Any photos not otherwise credited are from the personal collection of Frank Passic, Albion Historian.
Morning Star, February 2, 2014, pg. 7
We continue with our theme of "Albion 100 Years Ago." Week ending February 5, 1914. "Superior St. Needs Repaving. Marshall Winchell’s men took a whack at the mud on the Superior St. pavement last Thursday afternoon before the freeze-up came, and used the city fire hose to such good advantage that one hardly knew the street Friday…The pavement that was built only about ten years ago is fast crumbling to pieces, and there are big holes and rough places at several places."
"All Albion Went to Church Sunday. The Everybody-go-to-church" plan proved a big success and every church in the city that held services Sunday held forth to a capacity house. It was estimated that at the morning service alone nearly 4,000 people, or half the local population, attended church."
Week ending February 12, 1914: "Lincoln’s birthday was not observed in any special way in Albion. The banks were closed and there were no cases tried in the justice courts, but otherwise conditions were about normal."
"J. Dean Thomson, son of Mr. and Mrs. W. L. Thomson, Broadwell Avenue, who for the past 15 months has been employed as a government stenographer in the Department of Commerce and Labor at Detroit, resigned his position February 2 to become a private secretary of the sales manager of the Ford Motor Company at $1,500 a year salary."
"Income Tax Man Visits Albion. A special representative of the Internal Revenue Department was in Albion yesterday in the interest of the income tax department, posting up general instructions and passing out blanks which are used to make returns."

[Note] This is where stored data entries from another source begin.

# Output of a DFT surrogate for possibly hypothetical materials (not first-principles results)

V3Co4As4 in Pm | ML-r²SCAN | stiffness coefficient c13 95 GPa
InMoAu4Al2 in R-3m | ML-r²SCAN | stiffness coefficient c13 94 GPa
Sc6Ti9CuIr2 in R-3m | ML-r²SCAN | stiffness coefficient c13 76 GPa
Zn4Te3P4Se9 in R3 | ML-r²SCAN+rVV10 | stiffness coefficient c13 10 GPa
La2ZnAl3 in P63/mmc | ML-r²SCAN | stiffness coefficient c13 42 GPa
TiV5C4 in C2/m | ML-r²SCAN | stiffness coefficient c13 145 GPa
SrLaGe2Ru2 in P-1 | ML-r²SCAN | stiffness coefficient c13 36 GPa
Sr2Ca6Mn8O23 in Pmm2 | ML-r²SCAN+U | stiffness coefficient c13 110 GPa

"Stanton C. Howard et al of Albion, have commenced suit against Dr. Meta Howard for the division of property located in Albion and the township of Sheridan."
"The Bijou Theatre management is to be commended upon a policy recently adopted whereby the boys of the Starr Commonwealth, at Mont Calm Lake, are to be admitted free of charge to the theatre on one night each week. The boys came down Friday evening for their first picture treat and enjoyed it hugely."
Week ending February 19, 1914: "From a job as a night man at the local office of the M.U.T [Michigan United Traction Company] to the position of general express and passenger agent, the highest position in the traffic department of the interurban railway, is a long stride, but George Bogue Hunt, an Albion boy, has made it within the space of little more than eight years, having just received notification of his appointment as general agent."
"Phone Company Simply Bluffing. That the telephone company is attempting to force the city council to retract their order of nearly a year ago that the company take their poles off Superior St…asking permission to raise the local rates for telephones on account of being compelled to make the proposed improvement, is in the opinion of many Albion citizens a bluff, pure and simple."
"Mrs. Fred Meyers of Eckford, whose husband was struck by an Allegan Division train November 26 at Wilderville and died the next morning, expects to institute a suit for damages against a Marshall saloonist, it is said."
"Casper Kuhn, Abner Cruthers and Fred Shields, all of this city, were arrested Monday on warrants charging them with being disorderly persons. It is said that they kept a number of people awake late Saturday night, on the west side of town, with their singing and yelling."